> **Source extract**:
*** Begin section ***
A Vision for the Future of Corporate Reporting (Part 3): Decision Making and Materiality

on 03 November 2020

The UK’s Financial Reporting Council (FRC) has published a thought-leadership piece, A Matter of Principles: The Future of Corporate Reporting.[1] Does it portray the future of corporate reporting as you see it? Comments are due by February 5, 2021.

I have been trying to stir up the community to talk about materiality, primarily related to XBRL/Inline XBRL, but also related to other non-financial areas, such as Sustainability.

The executive summary for the FRC paper summarizes the discussion on materiality in this way:

“Materiality is essentially a filter for determining what information is included in a particular report. The general principle for materiality that we propose in the model is that materiality will be judged by reference to the communication objective of the specific report. We do not believe that a single definition of materiality is appropriate for all reports.”

In the call for comments, they ask:

“We are proposing that there should no longer be a single test for materiality that is based on accounting standards but instead materiality will be dependent on the objective of a report. Do you agree with this approach, please explain why?”

I am very pleased that the topic of materiality is of such importance to the paper. In fact, materiality is the 14thmost common word in the document. (“Reporting,” “corporate,” “report,” “information” and “network,” along with “that,” are the most frequently used words.)

I hope to spend more time on this topic; meanwhile, some immediate questions:

  • Is materiality driven by the reporter’s objective, the stakeholder’s decision-making requirements, or both?
  • While materiality in the financial reporting marketplace is commonplace, if not totally agreed-upon and understood, is materiality currently limited to accounting standards by its nature? Couldn’t any reporting framework define the bounds of materiality for that framework? ISA 320.2 and .3 are focused on financial reporting, but seem easily applicable to any reporting framework: will a material misstatement influence the economic decisions of users taken on the basis of the reports?
*** End section ***
> **Task prompt**: According to the post on corporate reporting and materiality, by what date are comments on the Financial Reporting Council's paper due?

> **Entries shown**:
*** Begin section ***
Nd 6.981 24.705 10.584
Pt 2.327 14.496 10.671
Pt 6.981 14.496 10.671
Sn 0 27.308 11.558
Sn 4.654 27.314 11.587
Sn 2.326 12.002 11.781
Sn 6.981 12.002 11.781
Pt 0 24.629 12.344
Pt 4.654 24.626 12.338
Nd 2.324 29.812 12.336
Nd 6.983 29.812 12.336
Pt 0 1.149 12.51
Pt 4.654 1.147 12.509
Pt 0 4.138 12.458
Pt 4.654 4.14 12.458
Nd 0 14.552 12.485
Nd 4.654 14.55 12.486
Pt 2.327 19.582 12.486
Pt 6.981 19.582 12.486
Pt 2.327 16.616 12.587
Pt 6.981 16.616 12.587
Nd 2.326 6.233 12.825
Nd 6.982 6.233 12.825
Pt 2.327 9.363 12.797
Pt 6.981 9.363 12.797
Pt 0 11.191 12.805
Pt 4.654 11.193 12.804
Nd 0 21.556 12.793
Nd 4.654 21.553 12.793
Pt 2.319 26.765 12.785
Pt 6.989 26.765 12.785
Sn 2.328 2.641 12.863
Sn 6.98 2.641 12.863
Sn 0 18.079 12.856
Sn 4.654 18.078 12.857
Sn 0 8.678 13.992
Sn 4.654 8.683 13.995

A (10-13) slab with CH3 added as an adsorbate (1 C, 3 H, 24 Nd, 48 Pt and 24 Sn atoms), relaxed in RPBE with the first 62 atoms held:
100
Lattice="9.3078 0 0 0 30.6883 0 0 0 22.9642" pbc="T T F"
Sn 0 2.969 6.483
Sn 4.654 2.969 6.483
Nd 2.327 5.399 7.636
Nd 6.981 5.399 7.636
Sn 2.327 8.984 7.61
Sn 6.981 8.984 7.61
Sn 0 24.242 7.622
Sn 4.654 24.242 7.622
Pt 0 0.443 7.656
Pt 4.654 0.443 7.656
Pt 2.327 2.265 7.664
Pt 6.981 2.265 7.664
Pt 2.327 15.571 7.69
Pt 6.981 15.571 7.69
Nd 0 20.765 7.664
Nd 4.654 20.765 7.664
Pt 2.327 25.704 7.875
Pt 6.981 25.704 7.875
Pt 0 7.494 8.01
Pt 4.654 7.494 8.01
Pt 0 10.48 7.95
Pt 4.654 10.48 7.95
Pt 2.327 22.734 7.976
Pt 6.981 22.734 7.976
Nd 0 27.776 7.975
Nd 4.654 27.776 7.975
Nd 2.327 12.51 8.132
Nd 6.981 12.51 8.132
Pt 0 17.711 8.122
Pt 4.654 17.711 8.122
Sn 2.327 30.316 8.679
Sn 6.981 30.316 8.679
Sn 0 15.008 8.872
Sn 4.654 15.008 8.872
Pt 2.327 27.825 9.793
Pt 6.981 27.825 9.793
Nd 0 2.311 9.903
Nd 4.654 2.311 9.903
Pt 2.327 7.31 9.947
Pt 6.981 7.31 9.947
Nd 2.327 17.616 9.88
Nd 6.981 17.616 9.88
Pt 0 12.523 10.022
Pt 4.654 12.523 10.022
Pt 0 22.666 10.019
Pt 4.654 22.666 10.019
Sn 0 5.816 10.232
Sn 4.654 5.816 10.232
Sn 2.327 21.16 10.232
Sn 6.981 21.16 10.232
Pt 0 19.654 10.445
Pt 4.654 19.654 10.445
Pt 0 29.798 10.443
Pt 4.654 29.798 10.443
Pt 2.327 4.322 10.517
Pt 6.981 4.322 10.517
Nd 0 9.321 10.561
Nd 4.654 9.321 10.561
Nd 2.327 24.705 10.584
Nd 6.981 24.705 10.584
Pt 2.327 14.496 10.671
Pt 6.981 14.496 10.671
Sn -0.001 27.227 11.473
Sn 4.654 27.339 11.603
Sn 2.325 12.002 11.781
Sn 6.983 12.002 11.781
Pt 4.655 24.625 12.325
Nd 2.301 29.813 12.331
Nd 7.007 29.813 12.332
Pt 4.654 1.146 12.507
Pt 0 1.165 12.516
Pt 0 4.144 12.461
Pt 4.654 4.138 12.456
Nd 4.654 14.55 12.487
Nd 0 14.554 12.483
Pt 2.331 19.579 12.483
Pt 6.977 19.58 12.483
Pt 0.006 24.726 12.542
Pt 2.324 16.617 12.588
Pt 6.984 16.617 12.588
Nd 2.325 6.234 12.823
Nd 6.982 6.234 12.823
Pt 2.327 9.364 12.802
Pt 6.981 9.364 12.802
Pt 0 11.186 12.807
Pt 4.654 11.193 12.802
Nd 4.654 21.542 12.791
Nd 0.001 21.579 12.797
Pt 2.337 26.787 12.782
Pt 6.97 26.786 12.782
Sn 2.33 2.645 12.864
Sn 6.977 2.645 12.864
Sn 0 18.084 12.853
Sn 4.654 18.073 12.855
Sn 0 8.67 13.991
Sn 4.654 8.684 13.997
C 0.007 23.737 14.455
H 0.911 23.14 14.713
H 8.411 23.142 14.719
H 0.01 24.57 15.171

A (10-13) slab with CH3 added as an adsorbate (1 C, 3 H, 24 Nd, 48 Pt and 24 Sn atoms), relaxed in RPBE with the first 62 atoms held:
100
Lattice="9.3078 0 0 0 30.6883 0 0 0 22.9642" pbc="T T F"
Sn 0 2.969 6.483
Sn 4.654 2.969 6.483
Nd 2.327 5.399 7.636
Nd 6.981 5.399 7.636
Sn 2.327 8.984 7.61
Sn 6.981 8.984 7.61
Sn 0 24.242 7.622
Sn 4.654 24.242 7.622
Pt 0 0.443 7.656
Pt 4.654 0.443 7.656
Pt 2.327 2.265 7.664
Pt 6.981 2.265 7.664
Pt 2.327 15.571 7.69
Pt 6.981 15.571 7.69
Nd 0 20.765 7.664
Nd 4.654 20.765 7.664
Pt 2.327 25.704 7.875
Pt 6.981 25.704 7.875
Pt 0 7.494 8.01
Pt 4.654 7.494 8.01
Pt 0 10.48 7.95
Pt 4.654 10.48 7.95
Pt 2.327 22.734 7.976
Pt 6.981 22.734 7.976
Nd 0 27.776 7.975
Nd 4.654 27.776 7.975
Nd 2.327 12.51 8.132
Nd 6.981 12.51 8.132
Pt 0 17.711 8.122
Pt 4.654 17.711 8.122
Sn 2.327 30.316 8.679
Sn 6.981 30.316 8.679
Sn 0 15.008 8.872
Sn 4.654 15.008 8.872
Pt 2.327 27.825 9.793
Pt 6.981 27.825 9.793
Nd 0 2.311 9.903
Nd 4.654 2.311 9.903
Pt 2.327 7.31 9.947
Pt 6.981 7.31 9.947
Nd 2.327 17.616 9.88
Nd 6.981 17.616 9.88
Pt 0 12.523 10.022
Pt 4.654 12.523 10.022
Pt 0 22.666 10.019
Pt 4.654 22.666 10.019
Sn 0 5.816 10.232
Sn 4.654 5.816 10.232
Sn 2.327 21.16 10.232
Sn 6.981 21.16 10.232
Pt 0 19.654 10.445
Pt 4.654 19.654 10.445
Pt 0 29.798 10.443
Pt 4.654 29.798 10.443
Pt 2.327 4.322 10.517
Pt 6.981 4.322 10.517
Nd 0 9.321 10.561
Nd 4.654 9.321 10.561
Nd 2.327 24.705 10.584
Nd 6.981 24.705 10.584
Pt 2.327 14.496 10.671
Pt 6.981 14.496 10.671
Sn 0.002 27.307 11.535
Sn 4.648 27.307 11.537
Sn 2.327 12.003 11.779
Sn 6.981 12 11.775
Pt 4.706 24.595 12.316
Pt 9.256 24.595 12.316
Nd 6.981 29.817 12.328
Nd 2.328 29.89 12.332
Pt 4.666 1.172 12.513
Pt 9.296 1.172 12.513
Pt 4.655 4.152 12.461
Pt 9.307 4.152 12.461
Nd -0.001 14.549 12.487
Nd 4.654 14.549 12.487
Pt 2.327 19.583 12.488
Pt 6.981 19.572 12.486
Pt 2.327 16.612 12.587
Pt 6.981 16.614 12.587
Pt 6.979 26.737 12.743
Nd 2.327 6.248 12.821
Nd 6.981 6.245 12.824
Pt 2.327 9.369 12.809
Pt 6.981 9.369 12.807
Pt 0 11.192 12.804
Pt 4.654 11.192 12.804
Nd 4.662 21.539 12.792
Nd 9.299 21.538 12.792
Sn 2.327 2.666 12.871
Sn 6.981 2.66 12.875
Sn 0.003 18.07 12.852
Sn 4.65 18.07 12.853
Pt 2.323 27.008 12.857
Sn -0.001 8.685 14.001
Sn 4.655 8.685 14.001
C 2.32 26.821 14.935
*** End section ***
> **Answer box**: February 5, 2021